You can use this freeware MP4CAM2AVI to change MP4 to AVI (DIVX/ XVID).

http://sourceforge.net/projects/mp4cam2avi

This program only change the "container" format of the MP4 to DIVX/XVID, without changing the actual video data.

Once you have DIVX or XVID codecs installed, you can now use TPMGEnc (or most other video editors) to do the editing. I have also used TPMGEnc for a long time, so I know it works with DIVX/ XVID. It is an excellent program.

I don't think TPMGEnc supports the AAC audio codec of the Sanyo, so in MP4CAM2AVI, you should transcode the audio into PCM (aka. WAV or "uncompressed") or MP3. The former ensures no loss of original sound quality, but produces a much bigger file. Changing the video container format and transcoding the audio only takes a few (< 5) minutes.

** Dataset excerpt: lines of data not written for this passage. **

Relaxed structures: Pnma LaInO3(001) on R-3m KErS2(10-14)

2 cells of LaInO3(001) on 3 of KErS2(10-14), with [010] along [20-2-1]; the film is strained by +4.5% and +0.5% in the plane and −2.5% along its normal. The learned potential PET-MAD placed the film on the substrate, for up to three pairs of terminations. DFT then relaxed up to 6 Å on each side of the interface, with the rest of the substrate held and the rest of the film rigid, and the same atoms of each slab alone.

The interface (21 Er, 28 In, 21 K, 28 La, 84 O and 42 S atoms), relaxed in r2SCAN+rVV10:
224
Lattice="0 8.597 0 -11.9386 0 0 0 0 51.84" pbc="T T F"
K -11.933 6.032 6.594
K -7.953 6.032 6.594
K -3.974 6.032 6.594
S -9.946 8.497 6.59
S -5.966 8.497 6.59
S -1.987 8.497 6.59
S -9.947 3.563 6.948
S -5.967 3.563 6.948
S -1.988 3.563 6.948
Er -7.959 1.643 6.982
Er -3.979 1.643 6.982
Er 0 1.643 6.982
S -7.958 1.759 9.632
S -3.979 1.759 9.632
S 0.001 1.759 9.632
Er -9.949 3.681 9.7
Er -5.97 3.681 9.7
Er -1.99 3.681 9.7
K -9.947 7.913 9.701
K -5.967 7.913 9.701
K -1.988 7.913 9.701
S -7.959 5.531 9.877
S -3.98 5.531 9.877
S 0 5.531 9.877
S -9.949 3.672 12.482
S -5.969 3.672 12.482
S -1.99 3.672 12.482
K -7.959 1.228 12.668
K -3.979 1.228 12.668
K 0 1.228 12.668
Er -7.959 5.527 12.668
Er -3.979 5.527 12.668
Er 0 5.527 12.668
S -9.949 7.382 12.854
S -5.969 7.382 12.854
S -1.99 7.382 12.854
S -7.959 5.514 15.395
S -3.979 5.514 15.395
S 0 5.514 15.395
K -9.949 3.071 15.581
K -5.969 3.071 15.581
K -1.99 3.071 15.581
Er -9.949 7.369 15.581
Er -5.969 7.369 15.581
Er -1.99 7.369 15.581
S -7.959 0.627 15.767
S -3.979 0.627 15.767
S 0 0.627 15.767
S -9.949 7.356 18.307
S -5.969 7.356 18.307
S -1.99 7.356 18.307
Er -7.959 0.614 18.493
Er -3.979 0.614 18.493
Er 0 0.614 18.493
K -7.959 4.913 18.493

If you need further information, please read my reply in another thread on the same topic:

http://www.stevesforums.com/forums/v...=27&page=1

(middle of the thread)

NotoriousBGC:

You don't really need fireware to transfer video files from the Sanyo (or any other digital media camcorders like Samsung Sprotscam, Mustek etc.) to the computer (I won't say "PC" to offend Mac users!!) - they all come with USB 2 which is just as fine.

Firewire is a form of high speed data transfer developed before fast USB 2, and marketed as a "specialized" method of transferring video data (because at that time, the greatest "need for speed" came from digital video editing). Otherwise, fundamentally it is a form of data transfer like USB - there are firewire external drives/ drive enclosures etc. just like USB devices, you just don't see them often because people are not aware of them and they only think "firewire = digital video".

True there are specific functions, such as <play> <FF>, that firewire allows DV camcorder users to control from their computers. However, with digital media video recording, you don't need to babysit through the whole miniDV tape when it is transferred to the computer: the video is already in a computer file digital format, which can be transferred like any other computer files through USB.

Firewire also has originally another advantage over USB, that allows peer-to-peer connection (eg. camcorder to camcorder) without going through a host computer. However, nowadays we also have OTG ("on-the-go") USB protocols, like those used in portable digital storage devices, that can hook up USB devices without a host computer.